The 3D Imaging for Underwater Objects Using SAS Processing Based on Sparse Planar Array

Abstract

Acoustic imaging of underwater objects has to include targets of two kinds which are unburied and buried, so that it can demonstrate the underwater environment thoroughly. Especially for the buried objects, it is much more difficult than unburied ones to obtain a qualified acoustical image due to the high backscattering reverberation generated by buried sediments. The three-dimensional downward-looking synthetic aperture sonar(SAS) imaging algorithm based on T-type sparse planar array is presented here to quantify and enhance the performance of underwater objects imaging and to improve the efficiency of sonar mapping as well. Pulse compression, multi narrow-beam nearfield beamforming and synthetic aperture method are applied in vertical direction, across-track direction and along-track direction, respectively. The simulation results show that with regard to the along-track direction, resolution is dependent on the length of the physical aperture and central frequency, as well as irrelevant to the range.
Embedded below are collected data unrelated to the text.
With r2SCAN, we obtain for cleavage along a (100) plane doped with Bi at Si sites in cubic silicon (Si) (Fd-3m, cubic) (Bi areal density 1.69 nm⁻², i.e. 1 per 4 in-plane primitive cells, uncharged cell, interlayer spacing 1.36 Å at the cut) (remark: not checked against measurements) a change in rigid work of separation per Bi atom relative to the pure crystal of -3.79 eV, an ideal cleavage strength (rigid separation) of 29.2 GPa and a relative shift of the maximum traction from the pure-crystal value of -13.5 %.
Calculations on In3Se4 (R-3m) with r2SCAN+rVV10 yield a lattice constant a of 3.992 Å and a lattice constant c of 38.34 Å. Experiment gives In3Se4 (R-3m) a = 3.964, c = 39.59 Å (layered rhombohedral). With r2SCAN+D3(BJ), we obtain for NbPtS2TeSe (P1) a volume of 21.8 Å³ per atom. With GGA-PBEsol, we obtain for a (100) slab of strontium peroxide (SrO2) (Immm) (10.5 Å thick) an electron affinity of 1.62 eV. With r²SCAN, we obtain for Pb substituting for In in Zr2InN (P63/mmc) (1 in 8) a lattice constant a of 3.292 Å.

Calculated properties

The (11-20) surface of TlCrVI6 (space group P312) (14.2 Å film) was studied in HISS, where its computed band gap equals 1.6 eV. the orthorhombic Sc₂In₂GaN₅(010) surface (space group Immm) (4.6-Å-thick slab) was studied in hybrid DFT (HSE06), where its computed band gap equals 1.8 eV. the tetragonal CoPt₈(110) surface (space group I4/mmm) (17.5-Å-thick slab) was studied in PBEsol+DMFT, where its computed band gap equals 0.0 eV. Within rVV10, a sheet of monoclinic FeCoTe₄ (space group P2/m) (2-layer) is found to have a computed band gap of 0.0 eV. tetragonal VZn₈ (space group I4/mmm) was studied in AM05, where its computed band gap equals 0.0 eV. ZrTe2 (space group P63mc) was studied in rev-vdW-DF2, where its computed band gap equals 0.0 eV. chalcopyrite CuBSe₂ (space group I-42d) was studied in DD-RSH-CAM, where its computed band gap equals 2.6 eV. Within HSE03, tetragonal VO₂ (space group I4/m) (remark: doubtful) is found to have a computed band gap of 0.9 eV. When VO2 (monoclinic) is measured, the band gap is 0.7 eV (semiconducting phase below 67 C).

Computed values

amorphous InGaZnO4 quenched at 3 K/ps, O atom (bonded to 1 In, 1 Ga and 1 Zn; 3.63 Å from the defect) at interstitial H (charge -1; as H on metal; nearest metals Ga at 1.7 Å, Zn at 1.8 Å, Ga at 2.5 Å, In at 2.9 Å and In at 3.2 Å) by HSE06 on r2SCAN geometries (remark: such values missed their lab check; a learned potential made the glass; usually not the lowest form at this charge) → ¹⁷O quadrupole coupling C_Q (eQV_zz/h) -5.10 MHz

Calculated properties

Calculations on cubic ScZrFe4 (F-43m) (double counting: fixed, bands: r2scan, kelvin: 600) with r²SCAN+DMFT at 600 K with a fixed double counting, paramagnetic yield a paramagnet's gap by DMFT of 0.0 eV, a paramagnet's largest lasting local moment along one axis by DMFT of 0.84 μB and a largest instantaneous local moment along one axis by DMFT of 1.98 μB.

With r²SCAN+U, we obtain for triclinic CaNiMoO4(O2) (P-1) a largest atomic moment of 1.66 μB, a magnetisation of 0.00 T and a lead of parallel spins over the best other order of -18 meV per magnetic atom.

Calculations on triclinic SiSO4 (P1) with r²SCAN+rVV10 yield a density of 2.74 g/cm³.

Calculations on tetragonal LiOsO4 (I-4m2) with DFT (r2SCAN) yield a formation energy of -1.30 eV per atom.

Calculations on orthorhombic W4MnSi2 (Ima2) with DFT (r2SCAN) yield a formation energy of -0.06 eV per atom.

With r²SCAN+rVV10, we obtain for FeGa3O6 (C2/c) a magnetic moment of 0.00 μB per atom.

With hybrid DFT (HSE06), we obtain for trigonal Cu3FeGaRh3O9 (P3m1) a formation energy of -1.09 eV per atom.

Calculations on the (10-11) facet of hexagonal Ca3Ni5 (P63/mmc) with DFT (r2SCAN) yield a surface energy of 1.09 J/m².

Calculations on AuSnF3 (P-1) with r²SCAN+rVV10 yield a calculated band gap of 0.00 eV.

Calculations on tetragonal Cu3FeIn2Te6 (P-4m2) with r²SCAN+rVV10 yield a largest atomic moment of 3.42 μB, a magnetisation of 0.00 T and a lead of parallel spins over the best other order of -301 meV per magnetic atom.

With DFT (r2SCAN), we obtain for monoclinic BaInNb2N5 (P21) a magnetic moment of 0.00 μB per atom.

With DFT (PBEsol), we obtain for trigonal Y10TiB16O3 (P-3m1) a volume of 11.8 Å³ per atom.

Compound; Symmetry; Case; Theory; Substitution energy [eV]
In2Al5P3As4; R3m; Si substituting for P (next to 4 Al), 1 in 9; r²SCAN; 2.64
DFT results

InPb<sub>3</sub> [Pm-3m, no. 221]
functional: LDA
spin-fluctuation repulsion parameter μₛ: 0.06

Zr<sub>4</sub>Nb<sub>5</sub>WAl<sub>2</sub> [Amm2, no. 38]
functional: LDA
spin-fluctuation repulsion parameter μₛ: 0.41

Th<sub>2</sub>ReTc<sub>2</sub>Al [Cmcm, no. 63]
functional: LDA
spin-fluctuation repulsion parameter μₛ: 0.21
Simulation summary

r²SCAN predicts that pyrargyrite (Ag3SbS3) (space group R3c) has a bulk modulus K of 30 GPa.
r²SCAN gives Al3Hf2 (space group Fdd2) a bulk modulus K of 122 GPa.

Computed values

ZnBeTe2 (P-4m2)
functional: r2SCAN+rVV10
density: 5.43 g/cm³
energy above competing phases: 18 meV/atom
cohesive energy: 3.12 eV/atom

Zn16Hf15MoO48 (P1)
functional: DFT (r2SCAN)
volume: 11.7 Å³ per atom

{"formula": "magnesium cyanamide", "sg": "R-3m", "measured": "formation enthalpy -60.3 kcal/mol (298 K)", "xc": "r2SCAN+rVV10", "ΔEf [eV atom⁻¹]": -0.80}
{"formula": "SrSn2P2", "sg": "R-3m", "xc": "vdW-DF-cx", "ΔEf [eV atom⁻¹]": -0.57}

{"formula": "CsRh2F7", "sg": "C2/c", "xc": "r2SCAN", "volume [Å³ per atom]": 14.8}
{"formula": "CuCaSr3", "sg": "Pm-3m", "xc": "r2SCAN", "volume [Å³ per atom]": 45.1}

Simulation summary

crystal	space group	case	theory	result
Pb8Cd2S5Te5	Cm	-2% uniaxial strain along [100]	PBE	distance from cadmium to the furthest atom in its first coordination sphere 2.931 Å; average strain perpendicular to the loading direction 0.320 %
RbCuTiN2	P-4m2	+1.5% uniaxial strain along [001]	HSEsol	calculated min. direct gap 2.292 eV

First-principles data

Compound & Symmetry & System & Method & Remark & Highest optical phonon frequency at Γ [cm⁻¹] & measured \\
\hline
SnSiO$_{4}$ & #65 & +1.5% shear, axes [001] and [010] & DFT-r2SCAN & without LO-TO splitting & 859 & - \\
HfZrSe$_{3}$Te & #156 & - & rev-vdW-DF2 & without LO-TO splitting & 247 & - \\
CuAg$_{2}$SnTe$_{4}$ & #121 & - & DFT (LDA) & without LO-TO splitting & 193 & - \\
TiTaGe & #139 & - & DFT-PBEsol & without LO-TO splitting & 275 & - \\
Nb$_{5}$Al & #65 & - & DFT-PBEsol & without LO-TO splitting & 319 & - \\
Pb$_{4}$CdS$_{3}$Se$_{2}$ & #107 & +0.75% biaxial strain parallel to (110) & DFT-r2SCAN & without LO-TO splitting & 219 & - \\
aluminium sulphide & #44 & - & DFT-r2SCAN & without LO-TO splitting & 509 & - \\
wurtzite indium monoarsenide & - & - & PET-MAD-S 1.6+D3(BJ) (machine-learned potential) & without LO-TO splitting & 214 & InAs (P63mc): highest zone-centre phonon 217.2 cm⁻¹ (nanostructure, 78 K, Raman scattering) \\
O3-sodium cobalt oxide & - & +1% biaxial strain parallel to (0001) & DFT-PBEsol & without LO-TO splitting & 568 & unstrained NaCoO2 (R-3m): highest zone-centre phonon 586 cm⁻¹ (powder, Raman scattering) \\
Mg$_{2}$ZnHgS$_{4}$ & #111 & - & PET-OMat-S (machine-learned potential) & without LO-TO splitting & 336 & - \\
infinite-layer CaCuO$_{2}$ & - & uniaxial [100] strain of +2%, laterally clamped & rev-vdW-DF2 & without LO-TO splitting & 587 & CaCuO2 (infinite-layer, P4/mmm): highest zone-centre phonon 573 cm⁻¹ (film, 300 K, infrared reflectivity) \\
monoclinic As2Se3 & P21/c & +2.25% biaxial strain in the (010) plane, other dimensions held & rVV10 & without LO-TO splitting & 254 & - \\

Meanwhile, the signal-to-noise ratio(SNR) of image improves with the increase of the length of the synthetic aperture. The across-track direction resolution, however, degrades with the increase of the number of the along-track array elements. Moreover, the method is applied to the sea-trial data of shallow seawater area, where the depth of water is approximately 100 meters and the linear objects are buried at depth of about 3 meters. The results show that the presented algorithm is capable of leading the qualified imaging results for underwater targets.